WORK REQUEST =>
Filter the data below for the string "fractional" and copy each matching line.

(Extracted records)
-- -- --

Tetragonal Er2SbO2 from first principles

This crystal was modelled from La2BiO2 (I4/mmm) by replacing Bi by Sb, then replacing La by Er.

How was it computed?
Our DFT code relaxed the cell in PBEsol, with our DFT code's soft PAW datasets, plane waves to 420 eV, Gaussian smearing of 0.1 eV. A copy was also relaxed with the hybrid HSE06 (our DFT code).

Computing times, on virtual CPUs of a shared AMD EPYC server
Method | k-points | One run
PBEsol (our DFT code) | 10×10×10 | 2.6 min on 1 CPU
r2SCAN (our DFT code) | 10×10×10 | 89 s on 2 CPUs
MS1 (VASP) | 10×10×10 | not given
HSE06 (our DFT code) | 8×8×8 | 1.7 min on 16 CPUs
One run is the wall time to compute the 5-atom cell from scratch, at fixed geometry with those k-points, plus any analysis of its bands, orbitals and charges, which differs between methods.

PBEsol: Without U the 4f levels lie too near the Fermi level. HSE06: An open 4f shell can settle in one of several states, which need not be the lowest. HSE06 tends to make a metal's bands too wide and its moments too large, so a GGA is often nearer to measurement. The density of states is a broadened average over interpolated bands, and can be 20% or more from the value at the Fermi level itself. Bulk Er2SbO2 was computed with parallel spins. At its relaxed geometry under PBEsol, the lower of two antiparallel starts ends within 15 meV per magnetic atom, so the true order is left open.

What does the calculation predict?
Property | Method and value
Formation energy (eV/atom) | PBEsol gives −2.580
Spin moment per atom (μB) | PBEsol gives 1.14, HSE06 gives 1.20
Volume per atom (Å³) | PBEsol gives 19.03, HSE06 gives 19.21
Density of states at E_F (states/eV per atom) | PBEsol gives 2.21, HSE06 gives 0.11

It has no band gap in PBEsol, and the states at the Fermi level are mainly Er f. It has none in HSE06 either. In VASP, PBEsol gives a density of states at E_F of 2.61 states/eV per atom. All-electron PBEsol in the program FLEUR disagrees on the density of states at E_F, giving 5.67 states/eV per atom.

What has been measured?
The measured lattice constant a is 3.8151 Å at 293 K (Wang, 2013), while PBEsol gives 3.753 Å. The measured lattice constant c is 13.007 Å at 293 K (Wang, 2013), while PBEsol gives 13.515 Å.

What is known of its stability?
At 0 K, the machine-learned potential SevenNet-l3i5 finds no imaginary vibration in a supercell of 20 atoms.

Where are the atoms?
data_Er2SbO2
_symmetry_space_group_name_H-M 'I4/mmm'
_symmetry_Int_Tables_number 139
_cell_length_a 3.753
_cell_length_b 3.753
_cell_length_c 13.515
_cell_angle_alpha 90
_cell_angle_beta 90
_cell_angle_gamma 90
loop_
_atom_site_label
_atom_site_fract_x
_atom_site_fract_y
_atom_site_fract_z
O1 0 0.5 0.25
Er1 0 0 0.3331
Sb1 0 0 0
Tetragonal MgYPd5P2 from first principles

The starting structure is a guess, made by putting other elements into another crystal's structure, and relaxing or resizing it with learned potentials.

How was it computed?
The geometry is from r2SCAN (VASP, 450 eV cutoff) under symmetry constraints. Single-point runs followed with the hybrid HSE06 (VASP). Values from PBEsol (VASP) follow a separate relaxation.

Computing times, on virtual CPUs of a shared Intel Xeon server
Method | k-points | One run
r2SCAN (VASP) | 8×8×4 | 5.2 min on 1 CPU
PBEsol (VASP) | 8×8×4 | 98 s on 1 CPU
LAK (VASP) | 8×8×4 | 2.6 min on 4 CPUs
mBEEF (VASP) | 8×8×4 | 2.6 min on 2 CPUs
HSE06 (VASP) | 8×8×4 | 23 min on 16 CPUs
One run is the wall time to compute the 9-atom cell from scratch, at fixed geometry with those k-points, plus any analysis of its bands, orbitals and charges, which differs between methods. HSE06 (VASP) takes its exact exchange from every second k-point along each axis.

The formation energy's elemental references include orthorhombic P. HSE06 tends to make a metal's bands too wide and its moments too large, so a GGA is often nearer to measurement. The density of states is a broadened average over interpolated bands, and can be 20% or more from the value at the Fermi level itself.

Where are the atoms?
The crystal is tetragonal (P4/mmm). Its primitive cell in JSON:
{"lattice_angstrom": [[4.0869, 0.0, 0.0], [0.0, 4.0869, 0.0], [0.0, 0.0, 8.5149]], "species": ["Mg", "P", "P", "Y", "Pd", "Pd", "Pd", "Pd", "Pd"], "fractional": [[0.0, 0.0, 0.5], [0.5, 0.5, 0.1294], [0.5, 0.5, 0.8706], [0.0, 0.0, 0.0], [0.5, 0.5, 0.5], [0.0, 0.5, 0.2714], [0.0, 0.5, 0.7286], [0.5, 0.0, 0.2714], [0.5, 0.0, 0.7286]]}

What does the calculation predict?
Formation energy (eV/atom): r2SCAN gives −0.911, PBEsol gives −0.912
Volume per atom (Å³): r2SCAN gives 15.80, PBEsol gives 15.46
Bulk modulus (GPa): r2SCAN gives 146, PBEsol gives 152
Density of states within 0.4 eV of E_F (states/eV per atom): r2SCAN gives 0.25, HSE06 gives 0.17, PBEsol gives 0.27

It has no band gap in r2SCAN. It has none in HSE06 either.

What is known of its stability?
At 0 K, PBEsol finds no imaginary vibration at the zone centre.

Crystal record: KMnFeF6 (C2/c)

The starting structure is that of CsMnFeF6 (Imma), with Cs replaced by K.

VASP relaxed the atoms and the lattice in PBE+U, with PBE PAW potentials (F, K_sv, Mn_pv, Fe_pv), a 520 eV cutoff, Gaussian smearing of 0.05 eV, U = 3.9 eV on Mn d, U = 5.3 eV on Fe d and 4×4×4 k-points along the computed cell's own vectors. r2SCAN was run once at that geometry, with no U, from the same starting spins. The spins are collinear and spin–orbit coupling is left out, so no moment has an orbital part. An atom's moment is the part within a sphere round it, so the atoms' moments needn't add up to the cell's. In a test, such moments on V to Ni lay typically 0.2 to 0.4 μB from measured ordered moments. In a test, a search of spin orders like the one below ended with antiparallel spins for three in four known antiferromagnets, and with parallel ones for seven in eight ferromagnets.

Computing times, on virtual CPUs of a shared Intel Xeon server
Method | k-points | Work | Runs | Total CPU time
PBE+U (VASP) | 4×4×4 | 1 cell of 18 atoms, relaxed | 6 | 4.2 h
r2SCAN (VASP) | 4×4×4 | 1 cell of 18 atoms, fixed geometry | 1 | 3.7 h
A total includes any relaxation, mostly from another method's geometry, and further runs for band edges, spin states, other properties or references, whose cells and meshes can differ.

A machine-learned potential finds that the relaxed structure, once disturbed, distorts and gains about 16 meV per atom or more. The relaxed crystal lies within 0.1 Å of the higher symmetry Imma. In a test of crystals so near a higher symmetry, about one in twenty had stopped over 1 meV per atom short of its minimum. The PBE+U formation energy is against the pure elements, each relaxed by the same method but with no U on Mn or Fe. It includes the fitted corrections of Wang et al. (2021) that the Materials Project uses: −0.462 eV for each F, −1.668 eV for each Mn and −2.256 eV for each Fe. In a test on known compounds, such values lay typically 0.05 eV per atom from measured enthalpies, and over 0.18 in one case of ten. It doesn't show whether the crystal is stable against other compounds.

Net spin moment of the 18-atom cell: PBE+U gives 0.00 μB, r2SCAN gives 0.00 μB
Formation energy: PBE+U gives −2.877 eV/atom
Volume: PBE+U gives 16.80 Å³ per atom

In PBE+U the state given has antiparallel spins that cancel, and a gap at the computed k-points. Its spins started with sizes of 5 μB on Mn and 5 μB on Fe. The crystal was first relaxed from a start with parallel spins, and two other patterns of signs were then tried at that geometry. The lower lay 46 meV per atom of Fe or Mn below the first state, so it was relaxed in its turn and is the one given. The first had parallel spins, with a net moment of 20.00 μB for this cell. An order that wasn't tried may lie lower. The relaxation kept the symmetry of the atoms and their starting spins. Any distortions of under 0.02 Å were then averaged out. The crystal started in the space group Imma and ended in C2/c. That change may belong to this one state at 0 K, and need not be seen in a sample.

The crystal is monoclinic (C2/c). Its 18-atom cell in fractional coordinates:
a, b, c = 7.536, 7.536, 7.558 Å; α, β, γ = 121.08°, 119.56°, 89.28°
F 0.7979 0.0479 0.75
F 0.41 0.66 0.75
F 0.8423 0.6876 0.7715
F 0.4161 0.0708 0.7285
F 0.8349 0.0599 0.1443
F 0.4155 0.6905 0.3557
F 0.2021 0.9521 0.25
F 0.59 0.34 0.25
F 0.1577 0.3124 0.2285
F 0.5839 0.9292 0.2715
F 0.1651 0.9401 0.8557
F 0.5845 0.3095 0.6443
K 0.844 0.594 0.25
K 0.156 0.406 0.75
Mn 0.5 0 0
Mn 0.5 0.5 0.5
Fe 0.5 0 0.5
Fe 0 0 0

Spin moments in μB, in the same order of atoms:
PBE+U: 0.00 0.00 −0.10 0.10 −0.06 0.06 0.00 0.00 −0.10 0.10 −0.06 0.06 0.00 0.00 4.66 −4.66 4.41 −4.41
r2SCAN: 0.00 0.00 −0.12 0.12 −0.08 0.08 0.00 0.00 −0.12 0.12 −0.08 0.08 0.00 0.00 4.57 −4.57 4.24 −4.24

-- -- --

WRITTEN ANSWER =>
{"lattice_angstrom": [[4.0869, 0.0, 0.0], [0.0, 4.0869, 0.0], [0.0, 0.0, 8.5149]], "species": ["Mg", "P", "P", "Y", "Pd", "Pd", "Pd", "Pd", "Pd"], "fractional": [[0.0, 0.0, 0.5], [0.5, 0.5, 0.1294], [0.5, 0.5, 0.8706], [0.0, 0.0, 0.0], [0.5, 0.5, 0.5], [0.0, 0.5, 0.2714], [0.0, 0.5, 0.7286], [0.5, 0.0, 0.2714], [0.5, 0.0, 0.7286]]}
The crystal is monoclinic (C2/c). Its 18-atom cell in fractional coordinates:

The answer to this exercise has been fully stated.